WASHINGTON — The Organic Trade Association (OTA) along with other organic stakeholders and consumers urged the US Department of Agriculture to quickly implement a final Organic Livestock and Poultry Standards (OLPS) rule.
“The organic community and our association have been fighting for some 20 years for the much-needed animal welfare reforms that this regulation makes possible,” said Tom Chapman, chief executive officer of OTA. “It is time now for USDA to heed the overwhelming support that this new rule has received from the public, and once and for all make this rule a reality.”
In August, USDA announced its plans for the proposed OLPS rule and opened a public comment period, which ended on Nov. 10. USDA proposed standards for organic poultry and livestock living conditions, care, transport and slaughter, which the agency believes would promote a fairer and more competitive market for organic producers.
According to OTA, out of nearly 40,000 posted comments, 89% were in favor of the finalization of the regulation, and less than 1% were directly opposed to it.
“USDA has taken a significant step forward in finally clarifying key organic animal welfare regulations,” Chapman said. “The Organic Trade Association will keep the pressure on to make sure this new regulation is put into place.
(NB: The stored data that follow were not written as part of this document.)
compound, space group, case, expt., theory, remark, result
MgZn2-type W2Ni3Si, -, -0.5% uniaxial deformation along [0001], -, GGA-PBEsol, -, density of states within about 0.4 eV of the Fermi level 0.946 states/eV per atom
Mg3BiPAs2, "P-6m2, No. 187", under 1.5 GPa, -, r²SCAN, -, calculated band gap 0.00 eV
ordered Si0.5Ge0.5, "P-6m2, No. 187", -2% uniaxial deformation along [11-20], -, GGA-PBEsol, -, lowest optical phonon at the zone centre (negative if imaginary) 67.39 cm⁻¹
B1 lithium chloride, -, -, band gap = 9.4 eV, PBE+D3, -, calculated band gap 6.42 eV
Ir5NiGe3Si3, Imm2, -, -, GGA-PBEsol, -, formation energy -0.25 eV per atom
CdZnSSe, P3m1, at 4 GPa, "Cd0.5Zn0.5S0.5Se0.5 (wurtzite, P63mc): band gap = 2.43 eV (film, 300 K, optical transmission)", r²SCAN, -, calculated smallest direct gap 1.215 eV
AlInO3, "R3c, No. 161", under 10 GPa, -, GLLB-SC, -, calculated smallest direct gap 4.599 eV
GeSc2Se2Te2, -, sheet, -, GGA-PBE, doubtful, electron affinity 4.82 eV
ordered In0.75Ga0.25N, "P3m1, No. 156", "+3.6% biaxial strain in (10-10), no Poisson relaxation", -, GGA-PBE, -, "energy relative to the unstrained cell 33.75 meV/atom; mean in-plane stress, positive in tension 9.293 GPa"
CrNbF6, I4/mmm, -, -, r²SCAN, -, largest spin moment on one atom 3.721 μB
Pt2Ge, "P63/mmc, No. 194", under 1.5 GPa, -, PET-OMat-S (machine-learned potential), -, volume 15.9 Å³ per atom
PtCuAl, "P3m1, No. 156", -, -, GGA-PBEsol, -, density of states within about 0.2 eV of the Fermi level 0.454 states/eV per atom; mean Fermi velocity 6.851 10⁵ m/s; shear modulus (Hill average) 59.66 GPa; Young's modulus (Hill average) 160.3 GPa; elastic constant C11 239.1 GPa; elastic constant C12 127.1 GPa
t-tellurium, -, -, volume = 33.99 Å³/atom (diffraction), PET-OMat-S+D3(BJ) (machine-learned potential), -, volume 32.8 Å³ per atom
YSc2InN4, "P2/m, No. 10", -1% uniaxial deformation along [001], -, GGA-PBEsol, -, "hole mass (harmonic mean over directions) 0.400 m_e; energy relative to the unstrained cell 1.299 meV/atom; uniaxial stress, positive in tension -3.367 GPa"
W2MoS3Se3, -, sheet, -, GGA-PBE, doubtful, ionization potential 5.33 eV
ordered SrHf0.5Ti0.5O3, "P4/mmm, No. 123", -, -, MACE-MPA-0 (machine-learned potential), -, bulk modulus 168 GPa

| Compound | Symmetry | Case | Method | Remark | Surface energy σ [J/m2] |
|---|---|---|---|---|---|
| Sc-Pd-Ga compound Sc5PdGa4 | P4/mmm, No. 123 | (110) surface, 4.7 Å thick film | HSE06 | doubtful: it includes the strain energy of another functional's geometry | 1.29 |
Computed values

| Crystal | Symmetry | experiment | Method | Result |
|---|---|---|---|---|
| SnHgCa | P63mc | - | r2SCAN+rVV10 | density 7.70 g/cm³; energy above competing phases -49 meV/atom; cohesive energy 2.77 eV/atom; states at Fermi level 0.11 per eV per atom |
| SnThPo | I4/mmm | - | r2SCAN+rVV10 | density 10.06 g/cm³; energy above competing phases -110 meV/atom; cohesive energy 5.04 eV/atom; states at Fermi level 0.17 per eV per atom |
| Al7Ca2Si | P4mm | - | DFT (r2SCAN) | net moment 0.00 μB per atom |
| TaTiLuO6 | P3 | - | hybrid DFT (HSE06) | static permittivity 31.4 |
| zirconium(IV) sulfide | P-3m1 | band gap 1.68 eV (1T octahedral layered) | HSE06+D3 | calculated band gap 1.38 eV |
| Cs2CuPSe4 | C2 | - | r2SCAN+rVV10 | static permittivity 8.3 |
| Ge4HBr3·2H2O | P1 | - | hybrid DFT (HSE06) | calculated least direct gap 1.32 eV |
| CoCaC | P42/mmc | - | DFT (r2SCAN) | volume 16.3 Å³ per atom |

Computed values

bare W(110), H2 adsorbed on a full inhibitor layer of butanethiol (bound by BuSH → C4H9* + S* + ½ H2; 2.7 per nm²), 1.48 nm² cell by r2SCAN+rVV10 (remark: this method missed its lab check on layers' densities and losses) -> non-dissociative adsorption energy (negative if bound) -0.08 eV
SiClI2* → SiI2* + Cl* on the Si-terminated C54-TiSi2(111) surface by harmonic transition-state theory on optB88-vdW//rev-vdW-DF2 (remark: the same calculation in rev-vdW-DF2 missed its lab check on barriers) -> log10 of the forward rate constant in s⁻¹ at 200 °C 10.2, log10 of the forward rate constant in s⁻¹ at 300 °C 10.6, log10 of the forward rate constant in s⁻¹ at 400 °C 10.9, log₁₀(k_−1/s⁻¹), reverse step, per site with θ = 1 for each reacting adsorbate, T = 300 °C 11.3
cubic AsGa, interstitial N atom, q = -1, n_def = 1 × 10²⁰ cm⁻³, no scattering by free carriers by PBEsol (partly with r2SCAN force constants) + T-matrix and Boltzmann transport (remark: the same calculation in r2SCAN missed its lab check on dopants that give free carriers; the defect's scattering is probably a little low; from a small supercell, whose images affect the defect strongly; rough, as it relaxed to another structure than r2SCAN's; that move may be an artifact of one k-point; rough, as its distortion may be an artifact of one k-point) -> phonon heat conductivity at a temperature of 200 K 23.6 W/(m K), phonon heat conductivity at a temperature of 400 K 13.9 W/(m K), phonon heat conductivity at a temperature of 600 K 9.91 W/(m K)
amorphous Al2O3 with 7.2 OH per nm², inhibitor layer of (tert-butyl)(dimethylamino)dimethylsilane (bound by SiMe2(tBu)(NMe2) + H* → SiC6H15* + C2H7N), 1.11 nm² cell by optB88-vdW//r2SCAN+rVV10 (remark: r2SCAN+rVV10 missed its lab check on layers' densities and losses; one patch of a glass that a learned potential made; the slab has a lower form; this layer may not form) -> coverage-dependent reaction energy per added molecule (0 to 0.9 molecules per nm²) -1.38 eV, coverage-dependent reaction energy per added molecule (0.9 to 1.8 molecules per nm²) -1.37 eV, coverage-dependent reaction energy per added molecule (1.8 to 2.7 molecules per nm²) -0.14 eV
the gas-phase reaction IrHF2 → IrF + HF by CCSD(T)//PBE0-D3(BJ) (remark: not checked against measurements; spin-orbit coupling is treated only roughly; the program warned about an electronic state) -> ΔH_rxn at 298 K 238.7 kJ mol⁻¹
gas-phase reaction BF3(C2H4) → BF3 + C2H4 by PBE0-D3(BJ) (remark: a ligand is only loosely held) -> B-L bond length in the reactant (L = leaving ligand, bound through C) 3.020 Å, overall Wiberg-Mayer bond order between the leaving ligand and the rest of the complex 0.05, sum of Bader atomic charges over the leaving ligand in the reactant 0.03 e, De (frozen fragment geometries) 17 kJ mol⁻¹
a-SiO2 (4.1 OH/nm²), tricarbonyl(trimethylenemethane)ruthenium adsorbed on a full inhibitor layer of trimethoxy(propyl)silane (bound by Si(nPr)(OMe)3 + H* → SiC5H13O2* + CH4O; 2.8 per nm²), less one molecule per cell,, lateral cell area: 1.45 nm² by rev-vdW-DF2//r2SCAN+rVV10 (remark: not checked against measurements; one patch of a glass that a learned potential made; the slab has a lower form) -> non-dissociative adsorption energy (negative if bound) -0.77 eV
CSi (space group No. 216), ISF lying in the (111) plane, stretched by 3% perpendicular to the plane, with the work term for that constant stress included by LDA on r2SCAN geometries (remark: not checked against measurements) -> planar fault energy -25.3 mJ/m²
a-HfO2 (6.7 OH/nm²), reaction O-[C3H9Si]* + Ru(EtCp)2 → O-Ru(EtCp)* + [C3H9Si]EtCp (Ru(EtCp)2 = bis(ethylcyclopentadienyl)ruthenium) at a full inhibitor layer of (dimethylamino)trimethylsilane (bound by SiMe3(NMe2) + H* → SiC3H9* + C2H7N; 2.5 per nm²), 1.19 nm² supercell, gas pressure 10 Pa by transition-state theory on optB88-vdW//r2SCAN+rVV10 (remark: not checked against measurements; from a constrained structure, not a true saddle; one patch of a glass that a learned potential made; the final products' energy is unknown; with estimated vibrations) -> log10 of the net rate per site in s⁻¹ at 150 °C, ignoring competing reactions -47.9, log10 of the net rate per site in s⁻¹ at 250 °C, ignoring competing reactions -39.1, log10 of the net rate per site in s⁻¹ at 350 °C, ignoring competing reactions -33.1
Cl substituting for Ni at the coincidence interface of NiAl(110) with bcc Ta(110), one solute atom per 0.70 nm², matched at 2:3 surface cells, rotated by 0°, Ta strained by 0.1% and 0.1% by r2SCAN (remark: this method missed its lab check; an idealized interface, with no sites tried inside the Ta; the conductor would break within itself first) -> solute-induced change in the work of separation per solute atom in the Rice-Wang model, solute on the Ta side after fracture (negative = embrittling) -4.36 eV, work of separation with solute minus that without, per area (solute on the Ta side of the fracture) -1.00 J/m2
2H-phase WS2 (P63/mmc) with 6.25% substitution of As for S (dopant density 2.3×10²¹ cm⁻³), neutral dopants periodically arranged in the layered bulk, cell fixed to the undoped r2SCAN+rVV10 one, spin-orbit interaction omitted by HSE06 on r2SCAN+rVV10 geometries (remark: not checked against measurements) -> depth of the Fermi level below the VBM (pristine host, same hole density, compensating jellium) 0.773 eV
amorphous indium gallium zinc oxide with an atomic ratio of In:Ga:Zn = 2:1:1, O atom (bonded to 3 In and 1 Ga; 3.06 Å from the defect) at interstitial H (charge -1; as H on metal; nearest metals In at 1.7 Å, In at 2.1 Å, Zn at 2.5 Å, In at 3.2 Å and In at 3.4 Å) by HSE06 on r2SCAN geometries (remark: such values missed their lab check; a learned potential made the glass; usually not the lowest form at this charge; includes a lasting rearrangement of the glass) -> ¹⁷O NMR quadrupolar coupling parameter C_Q 3.28 MHz
the gas-phase dissociative ionization e⁻ + IrHF2 → IrHF⁺ + F + 2 e⁻ by PBE0-D3(BJ)//ωB97X-D3(BJ) (remark: not checked against measurements) -> thermochemical threshold Eth(0 K) 14.06 eV
α-OSn, Ta on the Sn site by r2SCAN+rVV10 with HSE06 band edges (remark: an unsure finite-size correction; spin-orbit coupling matters here, and is left out; less sure for a partly filled d or f shell; a charge may not be stable; this method missed its lab check) -> charge-state transition level (+/2+) referenced to the VBM 0.16 eV, charge-state transition level (+/2+) under the CBM 0.11 eV
wurtzite-structure AlN with 16.7% of its cation sites occupied by In, (0001) thin film under +1% biaxial strain, one quasirandom Al40In8N48 supercell, monodomain state by r2SCAN (remark: not checked against measurements) -> e33 1.50 C/m², e31 -0.51 C/m², e15 -0.27 C/m², clamped-film piezoelectric coefficient e31,f -0.97 C/m²
Ir(111) with one Ir atom 4.4 Å below the surface replaced by Br by r2SCAN+rVV10 on rescaled rev-vdW-DF2 geometries (remark: the same calculation in rev-vdW-DF2 missed its lab check on pure metals) -> substitution energy ΔE_sub (Br source: HBr gas minus 0.5 H2, Ir sink: solid Ir) 5.23 eV
gas-phase dissociative ionization e⁻ + RhCp(PF3) → Rh(PF3) + Cp⁺ + 2 e⁻ by PBE0-D3(BJ)//ωB97X-D3(BJ) (remark: not checked against measurements; a ground state's spin is unsure) -> thermochemical threshold Eth(0 K) 11.08 eV
sodium–chromium neutral-atom pair in isolation, lowest electronic state found, positive when Cr carries the partial positive charge by scalar-relativistic r2SCAN -> μ(R = 1 Å) -1.69 D, μ(R = 1.1 Å) -1.54 D, μ(R = 1.2 Å) -3.37 D, μ(R = 1.3 Å) -3.58 D, μ(R = 1.4 Å) -2.95 D, μ(R = 1.5 Å) -2.41 D
barium-doped HfO2 in the polar Pca2_1 phase, Ba on 9.38% of cation sites with compensating V_O on 4.69% of O sites, fully relaxed, one Hf29Ba3O61 special quasirandom structure (SQS), single-domain, x_1 along the long axis and x_3 along P, with P referenced to fluorite by PBEsol (remark: not checked against measurements; a more distorted form of the stress-free polar phase is lower) -> e33 -1.65 C/m², e31 -1.64 C/m², e32 -1.74 C/m², e15 -0.23 C/m², e24 0.36 C/m²
reaction 2 Al(C2H5)3(g) + 1/2 [NiCl2]2(g) → Ni(s) + 2 Al(C2H5)2Cl(g) + C2H4(g) + C2H6(g) by rev-vdW-DF2 (remark: this method missed its lab check, putting depositions too far uphill) -> reaction energy without zero-point or thermal corrections -3.17 eV, reaction free energy at 200 °C with each gas at 1 bar -4.01 eV, reaction free energy at 300 °C with each gas at 1 bar -4.18 eV, reaction free energy at 400 °C with each gas at 1 bar -4.34 eV
Ru(0001), with a quarter layer of O in hcp hollows (2×2), C atom (bonded to H, O and C, and to Ru of the surface) of intact adsorbed butanal, coverage 0.99 per nm² by RPBE ΔSCF on r2SCAN+rVV10 geometries (remark: not checked against measurements) -> core-level C 1s binding-energy shift (relative to C bonded to H, O and C in gaseous butanal, after adding the adsorbate-free surface's work function) -3.85 eV
substitutional Ni on Al sites at the Σ3 (112)[1-10] STGB in CsCl-structured RuAl, 1.15 solute atoms/nm² by PBEsol (remark: not checked against measurements; a lower, rearranged form isn't counted) -> segregation energy from the same sort of site in bulk RuAl (negative if bound) at the most stable site -0.26 eV
TiN (100), bare, reaction [CH3O]* + Ru(PhEt)(Et-chd) → [CH3O]Ru(PhEt)* + Et-chd (Ru(PhEt)(Et-chd) = (1-ethyl-1,4-cyclohexadiene)(ethylbenzene)ruthenium) at a full inhibitor layer of trimethoxy(propyl)silane (bound by Si(nPr)(OMe)3 → SiC5H13O2* + CH3O*; 1.7 per nm²), 1.78 nm² supercell, gas pressure 10 Pa by transition-state theory on r2SCAN+rVV10 (remark: not checked against measurements; a spectator ligand has slipped on or left its metal; from a constrained structure, not a true saddle; its electronic state is in doubt; the separated products may be too high; with estimated vibrations) -> log10 of the net rate per site in s⁻¹ at 150 °C, ignoring competing reactions -22.3, log10 of the net rate per site in s⁻¹ at 250 °C, ignoring competing reactions -18.3, log10 of the net rate per site in s⁻¹ at 350 °C, ignoring competing reactions -15.6
an isolated pair of neutral H and Hf atoms, lowest electronic state found, head-on collision, by centre-of-mass energy by scalar-relativistic r2SCAN (remark: not checked against measurements) -> classical turning point at 300 eV 0.365 Å, classical turning point at 1000 eV 0.2211 Å, classical turning point at 3000 eV 0.1273 Å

Now it is time for the department to swiftly implement these long overdue rules, as the organic community and the public clearly support.”
The OLPS’s predecessor, the Organic Livestock and Poultry Practices (OLPP) final rule was rescinded in 2017. OTA took the government to court over failure to uphold organic standards.
USDA laid out the option of a 15-year implementation plan for regulation of the OLPS rule. OTA called the option “excessively long” and recommended operations certified at the time of the final rule’s publication date should have no more than five years to comply with outdoor space requirements, and new entrants must comply within one year.
In October, nearly 80 US lawmakers sent a letter to Secretary of Agriculture Tom Vilsack in support of the proposed rule. They commended the USDA “for prioritizing these much-needed regulations to set clear standards concerning outdoor access and the care of animals raised under the National Organic Program, leveling the playing field for organic farmers, and meeting consumer expectations.”
USDA will review submitted comments and will publish the finalized rule at a later date.